Currently I am learning about Markov chains. In the solution of a problem I find the following statement.

$$ \mathbb{P}\left(X_4=2 \mid X_3 \neq 0, X_2 \neq 0, X_1 \neq 0, > X_0=2\right) $$ Using the definition of conditional probability, we can rewrite this as $$ \frac{\mathbb{P}\left(X_4=2, X_3 \neq 0, X_2 > \neq 0, X_1 \neq 0 \mid X_0=2\right)}{\mathbb{P}\left(X_3 \neq 0, X_2 > \neq 0, X_1 \neq 0 \mid X_0=2\right)} . $$

Unfortunately I don't see how the rule of conditional probability is applied here.

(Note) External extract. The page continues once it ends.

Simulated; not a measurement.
{"formula": "ZnGaON", "space_group": "Pca2_1", "property": "dielectric response", "method": {"name": "r²SCAN perturbation theory, at 0 K", "program": "dft", "known_error": "In our tests against measurements, in r²SCAN, electronic permittivities of main-group and closed-shell compounds were typically 4% too high (65 crystals), and static ones under 20 were 4% off (85, mostly measured at room temperature)."}, "notes": ["The indices and the reflectance, at normal incidence, hold well below the gap and above the vibrations, and the polarisability is by Clausius and Mossotti's relation. A single permittivity is a mean over directions, and the single index and the reflectance follow from the mean electronic permittivity. The principal indices are listed lowest first, and the birefringence is their spread.", "Tensors have x along a and y in the plane of a and b, and a Born tensor is that of the atom at its site's listed position, with a row for each direction of the field.", "The listed frequencies are harmonic, at Γ and transverse, with each degenerate set given once. Stability away from Γ wasn't calculated.", "The static permittivity is for a cell that keeps its shape, so it leaves out any part from a piezoelectric strain.", "The remaining notes are on the crystal's structure and ground state.", "The gap of an oxide of Zn, Cd, In or tetravalent Sn in r²SCAN is often half the real one."], "caution": "Some of these results are doubtful; see the notes after them.", "structure": {"cell": {"a": 5.561, "b": 6.41, "c": 5.206}, "sites": [["Zn", "4a", 0.0792, 0.1336, 0], ["Ga", "4a", 0.0876, 0.6168, 0.0008], ["O", "4a", 0.0735, 0.1325, 0.3904], ["N", "4a", 0.0905, 0.6184, 0.3694]], "relaxed_in": "r²SCAN", "starting_structure": "a calculated one from the Open Quantum Materials Database"}, "values": {"static_permittivity": 9.7, "electronic_permittivity": 4.84, "ionic_permittivity": 4.86, "refractive_index": 2.2, "principal_refractive_indices": [2.167, 2.203, 2.229], "birefringence": 0.061, "reflectance_below_the_gap": 0.141, "electronic_polarisability_Å3_per_formula_unit": 6.22, "static_permittivity_tensor": [[9.45, 0, 0], [0, 9.02, 0], [0, 0, 10.6]], "electronic_permittivity_tensor": [[4.85, 0, 0], [0, 4.7, 0], [0, 0, 4.97]], "born_charges_e": [{"site": "Zn", "mean": 2.11, "tensor": [[2.03, -0.03, -0.02], [0.06, 2.23, 0.04], [0, -0.01, 2.07]]}, {"site": "Ga", "mean": 2.64, "tensor": [[2.7, 0.09, -0.01], [-0.02, 2.4, -0.01], [0, 0.03, 2.82]]}, {"site": "O", "mean": -2.33, "tensor": [[-2.21, 0.15, 0.04], [0.1, -2.58, -0.05], [0.06, -0.06, -2.2]]}, {"site": "N", "mean": -2.42, "tensor": [[-2.52, -0.18, -0.04], [-0.11, -2.04, 0.06], [-0.05, 0.06, -2.7]]}], "infrared_active_frequencies_cm-1": [110, 114, 136, 142, 159, 163, 184, 188, 205, 218, 242, 248, 257, 299, 322, 363, 405, 413, 429, 456, 468, 490, 501, 528, 589, 594, 611, 615, 626, 653, 653, 701, 709], "permittivity_that_each_adds": [0.01, 0.01, 0.0, 0.07, 0.04, 0.02, 0.0, 0.0, 0.0, 0.0, 0.03, 0.01, 0.01, 0.0, 0.0, 1.21, 0.99, 0.0, 0.05, 1.21, 0.01, 0.1, 0.15, 0.06, 0.24, 0.05, 0.32, 0.22, 0.02, 0.0, 0.02, 0.0, 0.0], "other_optical_frequencies_cm-1": [117, 142, 154, 215, 255, 292, 410, 465, 487, 589, 662, 679], "highest_polar_longitudinal_frequency_cm-1": 716}, "ground_state": {"method": "r²SCAN", "program": "dft", "energy_above_hull_meV_per_atom": 10, "magnetic_order": "none"}, "notes_on_the_results": {"notes": ["The k-mesh may be coarse for the vibrations. It wasn't refined further, since a small error in their forces would change the static permittivity by under 4%.", "Of the 4.86 that the ions add to the mean permittivity, 1.21 comes from the vibration at 363 cm⁻¹ (kinetic energy 87% O), 1.21 from that at 456 cm⁻¹ (74% O and 11% N) and 0.99 from that at 405 cm⁻¹ (86% O). The polar vibrations' mean frequency, weighted by what each adds and taken over inverse squares, is 410 cm⁻¹. That leaves out those under 159 cm⁻¹, which together add only 0.09.", "The lowest optical vibration's kinetic energy is 59% Zn and 29% Ga, and the highest one's 97% N.", "The remaining notes are on the crystal's structure and ground state.", "The crystal lies 10 meV per atom above another structure of this formula, one from our own calculations in space group P3m1."]}, "run_times": {"this_property": ["r²SCAN DFPT Γ-point phonons, permittivity and Born charges with their ground state (16 atoms, 96 k-points, further k-points of its own for the field's response): 70 s on 16 vCPUs (AMD EPYC)."]}}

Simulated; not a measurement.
{"material": "amorphous Si₆₂B₂₇Ba₁₁ oxynitride with 19% N", "nominal_atomic_percent": {"B": 10.37, "Ba": 4.23, "N": 11.7, "O": 49.88, "Si": 23.82}, "how_its_cells_were_made": "The learned potential PET-MAD-S 1.6 cooled 6 melts of about 99 atoms (starting temperature 4000 to 4400 K) at 110 to 120 K/ps, with its pressure corrected to DFT's, to 45% of their starting temperature, and then to 300 K in a few ps. VASP, in r²SCAN+rVV10 without spin, then relaxed each glass's atoms and volume at 0 K. Springs kept the hot anions from pairing. So fast a quench leaves more disorder than a real glass has, and the composition may really crystallise or unmix.", "caution": "Some of these results are doubtful; see the notes after them.", "cell": "Number 6 of 6. One cell's values scatter about the glass's.", "atoms_in_the_cell": {"B": 10, "Ba": 4, "N": 12, "O": 49, "Si": 24}, "structure": {"method": "A learned potential's quench, last relaxed in r²SCAN+rVV10 by our DFT code.", "cubic_cell_side_angstrom": 11.361, "positions_angstrom": {"B": [[4.68, 1.75, 10.91], [0.7, 0.88, 1.82], [8.53, 3.88, 10.05], [0.37, 5.27, 5.96], [1.03, 2.12, 8.53], [2.95, 4.72, 2.91], [2.52, 7.6, 2.24], [4.04, 7.77, 7.38], [8.85, 0.35, 1.63], [1.57, 6.35, 4.24]], "Ba": [[6.07, 2.13, 5.13], [10.45, 0.6, 5.37], [9.62, 7.63, 6.09], [2.23, 10.09, 4.37]], "N": [[0.58, 6.42, 5.18], [6.12, 7.44, 1.29], [4.22, 9.13, 6.84], [4.61, 6.9, 6.33], [3.79, 0.64, 10.95], [6.28, 11.02, 7.04], [6.79, 6.69, 9.98], [5.03, 5.1, 8.38], [8.71, 10.4, 6.81], [4.24, 5.89, 10.94], [3.71, 4.31, 1.97], [1.46, 0.91, 9.19]], "O": [[10.55, 3.05, 3.91], [10.98, 6.86, 11.1], [4.82, 9.23, 11.22], [1.2, 1.9, 7.15], [7.04, 10.7, 4.36], [8.57, 2.64, 10.6], [9.36, 3.81, 1.73], [6.04, 1.59, 10.72], [2.38, 5.11, 9.22], [3.59, 8.4, 1.99], [10.93, 5.87, 2.18], [10.95, 8.47, 1.88], [0.58, 3.3, 9.01], [10.46, 4.65, 6.06], [1.14, 10.68, 6.64], [5.3, 4.34, 5.6], [4.54, 0.15, 4.05], [0.8, 0.36, 3.04], [4.92, 10.42, 9.09], [10.28, 9.5, 4.27], [2.15, 5.1, 3.86], [6.09, 4.74, 0.63], [4.98, 8.92, 4.22], [9.56, 10.59, 1.85], [5.74, 10.02, 2.1], [11.25, 5.84, 8.69], [1.74, 7.11, 1.24], [1.26, 0.33, 0.67], [11.31, 2.03, 1.53], [3.6, 7.39, 8.61], [8.49, 2.9, 5.46], [8.08, 0.45, 0.52], [7.93, 0.51, 9.22], [8.43, 6.2, 1.49], [7.53, 4.16, 9.17], [9.02, 5.2, 3.94], [2.15, 7.46, 3.56], [8.29, 8.42, 0.05], [7.02, 5.86, 7.18], [3.51, 0.38, 7.28], [1.33, 4.78, 6.83], [8.4, 8.47, 2.73], [8.96, 1.37, 2.57], [2.46, 10.1, 10.27], [9.23, 7.29, 9.18], [9.48, 4.83, 10.36], [4.18, 3.03, 11.02], [7.51, 9.28, 9.02], [6.87, 8.58, 5.88]], "Si": [[7.62, 1.32, 10.6], [0.11, 7.08, 1.25], [7.67, 10.68, 8.16], [5.56, 10.38, 3.66], [4.46, 4.38, 0.5], [9.42, 5.29, 2.36], [4.06, 10.38, 10.42], [1.88, 0.4, 7.53], [9.54, 3.94, 4.91], [9.85, 9.29, 2.76], [2.08, 0.31, 10.67], [1.06, 4.74, 8.42], [10.22, 6.18, 9.87], [3.8, 5.88, 9.29], [5.87, 6.27, 0.03], [10.08, 2.56, 2.42], [7.81, 7.7, 1.44], [5.04, 8.75, 1.36], [7.92, 7.99, 9.89], [5.41, 5.43, 6.69], [6.67, 5.46, 8.74], [5.25, 8.32, 5.7], [7.31, 10.19, 5.9], [4.68, 10.62, 7.52]]}}, "density": {"method": "The volume that VASP's r²SCAN+rVV10 gave after the learned potential's quench.", "known_error": "It was 4% from the measured density (root mean square) in 45 oxide glasses and dense films.", "g_per_cm3": 2.59}, "thermal_conductivity": {"method": "Calculated by the harmonic theory of Allen and Feldman, in r²SCAN+rVV10 without spin, by our plane-wave PAW DFT code. That relaxed the cell's atoms again at its volume, to 0.003 eV/Å, and found its force constants by perturbation theory, at 500 eV and Γ. They were interpolated to 4×4×4 wavevectors, with the long-ranged forces of the Born charges. A mode's diffusivity sums its couplings to the others by the heat flux, and we gave that sum's delta function a Gaussian's standard deviation of 1.6 meV, which is four spacings of the lower half of the modes. The modes have Bose–Einstein statistics, and the structure is frozen at every temperature. Anharmonicity, the long free paths of sound waves, any electrons' heat and a film's interfaces are left out.", "known_error": "It usually reads low, and it failed its check on films. For about 55 bulk oxide glasses at room temperature, it gave a median 0.8 of the measured value, and 0.65 to 1.1 for eight in ten. About a quarter of those were measured as diffusivities, which we multiplied by our own heat capacities. For 19 oxide and nitride films the median was 0.8 too, but that range was 0.5 to 1.6, and it predicted the changes between one laboratory's films no better than assuming none. In–Zn and In–Ga–Zn oxides read 0.45 to 0.75, and no oxide of Hf or Zr could be checked. Other temperatures are nearly unchecked, and the cold values can be much lower still, as Si₃N₄'s was at 100 K.", "at_300_k_w_per_m_k": 0.611, "along_x_y_and_z_at_300_k_w_per_m_k": [0.539, 0.766, 0.528], "by_temperature_w_per_m_k": {"100 K": 0.306, "150 K": 0.418, "200 K": 0.501, "250 K": 0.563, "300 K": 0.611, "400 K": 0.68, "500 K": 0.724, "600 K": 0.753}}, "dielectric_response": {"method": "Perturbation theory in r²SCAN+rVV10 by our DFT code, on a shifted 2×2×2 mesh, with the ions' part from the harmonic modes at Γ. One soft mode can dominate that part in a cell.", "known_error": "These weren't themselves checked against measurements. In 356 oxide cells both constants were a median 2% above those of a method in VASP, whose static constant erred by about 25% against measured oxides. That one was 1.6 to 1.8 times too high for five of nine films with much La or Zr, and only 0.4 to 0.6 of the four highest measured constants, those of Nb₂O₅, SrTa₂O₆, LaLuO₃ and a bismuth borate.", "electronic_dielectric_constant": 2.45, "static_dielectric_constant": 5.59, "mean_born_charges_e": {"B": 2.14, "Ba": 2.59, "N": -1.92, "O": -1.68, "Si": 3.07}}, "notes_on_the_results": {"caution": ["In this cell, as last relaxed in r²SCAN+rVV10 by our DFT code, boron has only two neighbours within 2 Å at 1 of 10 sites. The learned potential's fast quench often leaves such atoms, which a real glass needn't have. In r²SCAN+rVV10, cells with them typically have a harmonic mode at 1,800 to 2,100 cm⁻¹, which cells without them lack."]}, "run_times": ["r²SCAN+rVV10 relaxation, perturbation theory with a field and Allen–Feldman sums in our DFT code (99 atoms): 430 s on 16 vCPUs (AMD EPYC)."]}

From my knowlegde the law of conditional probability is as follows:

$P(A \mid B)=\frac{P(A \cap B)}{P(B)}$

Following this rule I would say that:

$A: X_4=2$

$B: X_3 \neq 0, X_2 \neq 0, X_1 \neq 0, X_0=2$

Question: Why is the condition placed the way it is in the solution?

Tim
  • 684

1 Answers1

1

Notice that the following is true:

$$\frac{P(A,B|C)}{P(B|C)} = \frac{\frac{P(A,B,C)}{P(C)}}{\frac{P(B,C)}{P(C)}} = \frac{P(A,B,C)}{P(B,C)}$$

so their form is equivalent to what you propose should be done.